Anomalous T5 results using GPU inference on a 4090 graphics card

Question

Anomalous T5 results using GPU inference on a 4090 graphics card

taishan1994 opened this issue 2 months ago · comments

Thank you very much for your work. I'm using ctranslate2 accelerated https://huggingface.co/Maciel/T5Corrector-base-v2 reasoning and when using the cpu for inference the output is normal, but switching to using the GPU, the output is all: Response Text: {" translated_text":"..."} , where is the problem please?

BBC-Esq · Answer 1 · Fri Apr 26 2024 03:07:55 GMT+0800 (China Standard Time)

Wish I could help but it's all in Chinese...what exactly are you trying to do?

西西嘛呦 · Answer 2 · Fri Apr 26 2024 10:10:29 GMT+0800 (China Standard Time)

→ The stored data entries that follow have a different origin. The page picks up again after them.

Neural-network predictions (not calculations):

With ML-r2SCAN meta-GGA, we obtain for Nb3W on top of amorphous ZrO2 (remark: a learned potential made the glass; this method failed a lab check) a gate electrode EWF of 3.9 eV.
With ML-r2SCAN meta-GGA, we obtain for crystalline Nb3Tc on top of amorphous Al2O3 (remark: a learned potential made the glass; this method failed a lab check) a gate electrode EWF of 4.1 eV.
With ML-r2SCAN meta-GGA, we obtain for crystalline Mo3ScN4 on amorphous Al2O3 with 4.5 O/nm² between them (remark: a learned potential made the glass; this method failed a lab check) a gate electrode EWF of 5.4 eV.
Calculations on LuCr on amorphous HfO2 with ML-r2SCAN meta-GGA (remark: a learned potential made the glass; this method failed a lab check) yield a gate electrode EWF of 3.3 eV.
Calculations on largely disordered PbTi on amorphous HfO2 with ML-r2SCAN meta-GGA (remark: a learned potential made the glass; this method failed a lab check) yield a gate electrode EWF of 3.7 eV.
Calculations on largely disordered AuTi on top of amorphous Al2O3, with 7 O/nm² at the interface with ML-r2SCAN meta-GGA (remark: a learned potential made the glass; this method failed a lab check) yield a gate electrode EWF of 4.5 eV.
Calculations on crystalline HfTl on top of amorphous HfO2 with ML-r2SCAN meta-GGA (remark: a learned potential made the glass; this method failed a lab check) yield a gate electrode EWF of 3.6 eV.
With ML-r2SCAN meta-GGA, we obtain for Tc3Ti on amorphous HfSiO4 with 4.5 O/nm² between them (remark: a learned potential made the glass; this method failed a lab check) a gate electrode EWF of 4.6 eV.
With ML-r2SCAN meta-GGA, we obtain for crystalline Al3W on top of amorphous Al2O3 (remark: a learned potential made the glass; this method failed a lab check) a gate electrode EWF of 3.8 eV.
With ML-r2SCAN meta-GGA, we obtain for Pt3Ru on top of amorphous ZrO2, with 2 O/nm² at the interface (remark: a learned potential made the glass; this method failed a lab check) a gate electrode EWF of 5.2 eV.
Calculations on LaTi on top of amorphous HfO2 with ML-r2SCAN meta-GGA (remark: a learned potential made the glass; this method failed a lab check) yield a gate electrode EWF of 3.3 eV.
Calculations on TiSi3 on top of amorphous ZrO2, with 7 O/nm² at the interface with ML-r2SCAN meta-GGA (remark: a learned potential made the glass; this method failed a lab check) yield a gate electrode EWF of 3.9 eV.
With ML-r2SCAN meta-GGA, we obtain for crystalline IrNb on top of amorphous HfO2 (remark: a learned potential made the glass; this method failed a lab check) a gate electrode EWF of 4.2 eV.
With ML-r2SCAN meta-GGA, we obtain for Ni3Si on amorphous ZrO2 (remark: a learned potential made the glass; this method failed a lab check) a gate electrode EWF of 4.3 eV.
Calculations on AgTc on top of amorphous ZrO2 with ML-r2SCAN meta-GGA (remark: a learned potential made the glass; this method failed a lab check) yield a gate electrode EWF of 4.0 eV.
With ML-r2SCAN meta-GGA, we obtain for Ni3Pt on top of amorphous HfO2, with 4.5 O/nm² at the interface (remark: a learned potential made the glass; this method failed a lab check) a gate electrode EWF of 5.4 eV.
With ML-r2SCAN meta-GGA, we obtain for crystalline Ni3YN4 on top of amorphous ZrO2 (remark: a learned potential made the glass; this method failed a lab check) a gate electrode EWF of 3.9 eV.
Calculations on Zr3Pd on top of amorphous Al2O3 with ML-r2SCAN meta-GGA (remark: a learned potential made the glass; this method failed a lab check) yield a gate electrode EWF of 3.7 eV.
With ML-r2SCAN meta-GGA, we obtain for Mo3Re on top of amorphous Al2O3 (remark: a learned potential made the glass; this method failed a lab check) a gate electrode EWF of 4.0 eV.
With ML-r2SCAN meta-GGA, we obtain for crystalline Mo3Mn on amorphous HfO2 (remark: a learned potential made the glass; this method failed a lab check) a gate electrode EWF of 4.0 eV.
With ML-r2SCAN meta-GGA, we obtain for La3W on amorphous HfO2 (remark: a learned potential made the glass; this method failed a lab check) a gate electrode EWF of 3.3 eV.
Calculations on Sn3Pt on amorphous HfO2 with ML-r2SCAN meta-GGA (remark: a learned potential made the glass; this method failed a lab check) yield a gate electrode EWF of 4.3 eV.
With ML-r2SCAN meta-GGA, we obtain for crystalline HfC on top of amorphous HfSiO4 (remark: a learned potential made the glass; this method failed a lab check) a gate electrode EWF of 4.7 eV.
With ML-r2SCAN meta-GGA, we obtain for TcTi on top of amorphous Al2O3 (remark: a learned potential made the glass; this method failed a lab check) a gate electrode EWF of 3.9 eV.
With ML-r2SCAN meta-GGA, we obtain for Hf3Mn on top of amorphous ZrO2 (remark: a learned potential made the glass; this method failed a lab check) a gate electrode EWF of 3.7 eV.
Calculations on AlTl on top of amorphous ZrO2, with 2 O/nm² at the interface with ML-r2SCAN meta-GGA (remark: a learned potential made the glass; this method failed a lab check) yield a gate electrode EWF of 3.7 eV.
Calculations on crystalline Ba3Ti on amorphous Al2O3 with 4.5 O/nm² between them with ML-r2SCAN meta-GGA (remark: a learned potential made the glass; this method failed a lab check) yield a gate electrode EWF of 3.0 eV.
Calculations on crystalline Au3Ni on top of amorphous HfSiO4, with 7 O/nm² at the interface with ML-r2SCAN meta-GGA (remark: a learned potential made the glass; this method failed a lab check) yield a gate electrode EWF of 6.5 eV.
With ML-r2SCAN meta-GGA, we obtain for largely disordered Ta3Ba on top of amorphous Al2O3 (remark: a learned potential made the glass; this method failed a lab check) a gate electrode EWF of 3.2 eV.
Calculations on largely disordered Tl on amorphous HfO2 with ML-r2SCAN meta-GGA (remark: a learned potential made the glass; this method failed a lab check) yield a gate electrode EWF of 3.9 eV.
Calculations on crystalline NiW on top of amorphous ZrO2 with ML-r2SCAN meta-GGA (remark: a learned potential made the glass; this method failed a lab check) yield a gate electrode EWF of 4.1 eV.
With ML-r2SCAN meta-GGA, we obtain for Ti3Y on amorphous HfO2 (remark: a learned potential made the glass; this method failed a lab check) a gate electrode EWF of 3.3 eV.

This is the code I tested.

ct2-transformers-converter --model T5Corrector-base-v2 --output_dir T5Corrector-base-v2-ct2  --force --quantization float16

import ctranslate2
# translator = ctranslate2.Translator("T5Corrector-base-v2-ct2", device="cpu")
translator = ctranslate2.Translator("T5Corrector-base-v2-ct2", device="cuda",  device_index=0)
input_text=""
input_tokens = tokenizer.convert_ids_to_tokens(tokenizer.encode(input_text))
results = translator.translate_batch([input_tokens])

output_tokens = results[0].hypotheses[0]
output_text = tokenizer.decode(tokenizer.convert_tokens_to_ids(output_tokens))

BBC-Esq · Answer 3 · Fri Apr 26 2024 19:53:20 GMT+0800 (China Standard Time)

Sorry, thought I might help but not familiar with that model.